When the SEC publishes its innovation exemption for tokenized stocks, which Bloomberg reported on May 18 could land within the week, it will settle a question the agency has spent the past year avoiding. Whether a tokenized stock needs to be a stock.
The exemption is part of an initiative SEC Chair Paul Atkins calls "Project Crypto." It has been widely framed as a regulatory clearing of brush for blockchain-based equities. That framing misses the bigger move. The SEC is preparing to bless two distinct paths for putting US equities on-chain at the same time, and the two are not the same product. They will compete for the same names.
Path one: the Wall Street rail
The first path runs through existing market plumbing. In March 2026, the SEC approved Nasdaq's rule change to allow tokenized trading of Russell 1000 stocks and index ETFs. Under that design, conventional and tokenized stocks carry the same rights, trade on the same order books, and clear through the Depository Trust Company as a post-trade step once T+1 settlement completes. The DTCC then announced on May 4 that it would run a July 2026 production pilot with more than 50 institutions including BlackRock, JPMorgan and Goldman Sachs, with a fuller October launch. The asset perimeter is the Russell 1000 plus major-index ETFs and US Treasuries.

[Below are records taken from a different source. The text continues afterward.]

crystal & theory & result \\
\hline
InAs/InAlSb (25% In) heterostructure, pseudomorphic on In₀.₈₇₅Al₀.₁₂₅As(001) & HSE06+SOC & CBM of the second layer relative to the first layer 1.28 eV; VBM of the first layer relative to the second layer -0.445 eV; theoretical band gap Eg of the first layer 0.308 eV; theoretical band gap Eg of the second layer 1.14 eV \\
Cmcm NaAlF4(010) on P42/mnm MgF2(110) & r2SCAN+rVV10 with HSE06 band edges & VBM of the film relative to the substrate 1.25 eV; CBM of the film relative to the substrate 0.914 eV \\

(11-20)-oriented rhombohedral CoRuTa<sub>2</sub>Si<sub>2</sub> surface [R-3m, rhombohedral], 3.9 Å film / HSE06 / workfunction: 4.02 eV
(11-20)-oriented rhombohedral NiPtSr<sub>2</sub>O<sub>6</sub> surface [R-3, rhombohedral], 11.1 Å film / LDA / workfunction: 5.36 eV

DFT results

With DFT-PBEsol, we obtain for AlSbP2F2 (No. 10) an average of the 4 shortest interatomic distances from the F site of 2.309 Å.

Within r2SCAN+rVV10, a (010)-oriented surface of CuAg3Si2Te6 (P1) is found to have a γ_surf of 0.41 J/m2.

The (10-13) surface of SiBCP (P3m1) was studied in r2SCAN meta-GGA (remark: may be polar), where its γ_surf equals 2.64 J/m2.

A (131)-oriented surface of Ni2CoSi6 (Cmcm) (spin-paired calculation) was studied in GGA-PBEsol, where its γ_surf equals 1.42 J/m2.

The (321) surface of Ba4PtP2 (I-42d) was studied in r2SCAN+rVV10, where its γ_surf equals 0.71 J/m2.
{"compound": "bare Mo(110) surface", "system": "imidazole adsorbed, 1.12 nm² cell", "method": "transition-state theory on rev-vdW-DF2//r²SCAN+rVV10", "remark": "this method missed its lab check on desorption", "kB T² d ln k_des/dT for molecular desorption at 250 °C [eV]": 2.27, "lg(k_des/s⁻¹), molecular desorption, T = 150 °C": -8.5, "lg(k_des/s⁻¹), molecular desorption, T = 250 °C": -3.3, "lg(k_des/s⁻¹), molecular desorption, T = 350 °C": 0.2, "lg(k_des/s⁻¹), molecular desorption, T = 450 °C": 2.7}
{"compound": "an antiparallel bilayer of ZrSe2 on GaSe in AbbA AcB stacking", "system": "sites lettered from the bottom, anions in capitals, strained to a common lattice", "method": "rev-vdW-DF2", "remark": "not checked against measurements", "change in electrostatic potential from the bottom vacuum to the top vacuum [mV]": -172.6}
{"compound": "hydroxyl-terminated α-Al₂O₃(0001) at a bridging OH coverage of 15.3 nm⁻²", "system": "surface O atom (bonded to Al, and to P of the adsorbate; accepting an H bond from O; 0.3 Å above the adsorbate-free surface's top heavy atom) beside reacted PCl3 (split into Cl2P (on O) and HCl (with H from the slab, with no bond to the surface)), coverage 0.73 per nm²", "method": "r²SCAN+rVV10", "remark": "other products may be lower", "d(O–Al) [Å]": 1.93, "substrate–adsorbate bond distance d(O–P) [Å]": 1.56, "d(H···A) of the H-bond accepted from O [Å]": 2.30}
{"compound": "CoSi₂(111) without adsorbates, its outer trilayer consisting of one Co plane between two Si planes", "system": "N atom (bonded to 2 C and Sn, and to Si of the surface; N-C 1.46 to 1.47 Å, N-Sn 2.46 Å, N-surface Si 1.86 Å; one of 2 alike) of intact adsorbed Sn(NMe2)4, coverage 0.91 per nm²", "method": "RPBE ΔSCF on r²SCAN+rVV10 geometries", "remark": "its lab check passed, but had no case like this; partly dissociated, with a bond stretched by over 18%; at best metastable, as a reacted form is lower", "N 1s core-level binding energy relative to EF (calibrated against one experimental peak) [eV]": 398.53}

Simulation summary

HfTaNbZrO8 [Cmm2], +1% uniaxial strain along [100] by PET-OMat-S (machine-learned potential) -> volume per atom 12.7 Å³ per atom
α-CsPbI3 by DFT-r2SCAN -> volume per atom 51.2 Å³ per atom; vs experimental value: CsPbI3 (Pnma): volume 44.39 Å³/atom (293 K, diffraction)
Sr2ZrTiO6 [I4/m, #87] by PET-MAD-S 1.6+D3(BJ) (machine-learned potential) -> volume per atom 12.8 Å³ per atom
Pb2ZrHfO6 [R3m, #160], uniaxial strain ε = +0.8% along [0001] by DFT (LDA) -> volume per atom 14.0 Å³ per atom
PtBi2 [I4/mmm], +2% biaxial strain in the (001) plane by optB88-vdW -> volume per atom 27.2 Å³ per atom; vs experimental value: unstrained PtBi2 (Pa-3): volume 25.09 Å³/atom (diffraction)
GeSi3 [Fmm2] by PET-MAD-S 1.6 (machine-learned potential) -> volume per atom 21.9 Å³ per atom
BaAl2ZrO6 [P4/mmm, #123], at 2.5 GPa by rigid-ion Morse (force field) -> volume per atom 10.4 Å³ per atom
InF3 [R-3c, #167], at 8 GPa by DFT (LDA) -> volume per atom 11.9 Å³ per atom; vs experimental value: InF3 (R-3c) at ambient pressure: volume 15.19 Å³/atom (diffraction)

According to r2SCAN, tetragonal Zn3Li2P2H2 in No. 137 has a crystal density of 3.17 g/cm³, a signed distance to the hull of all other phases (positive above) of 152 meV per atom and a cohesive energy per atom of 2.40 eV/atom.
According to r2SCAN, orthorhombic NbTaSi2N6 in No. 25 has a crystal density of 4.89 g/cm³, a signed distance to the hull of all other phases (positive above) of 174 meV per atom and a cohesive energy per atom of 6.30 eV/atom.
Computed values

HSE predicts that Bi5TiLa3 (#193) (at the r2SCAN equilibrium geometry) (remark: without dispersion, so weakly bound layers or chains may lie too far apart) has a mean Fermi velocity of 7.52 ×10⁵ m/s.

This rail is conservative by design. The DTC custodies roughly $114 trillion in assets and is not in the business of running an experiment that breaks shareholder records. Tokenization here is a wrapper around the existing entitlement; the master securityholder file stays where it is, and the token simply represents post-settlement ownership. Instant transfer for use as collateral becomes possible, but the trading leg itself still clears T+1 through NSCC.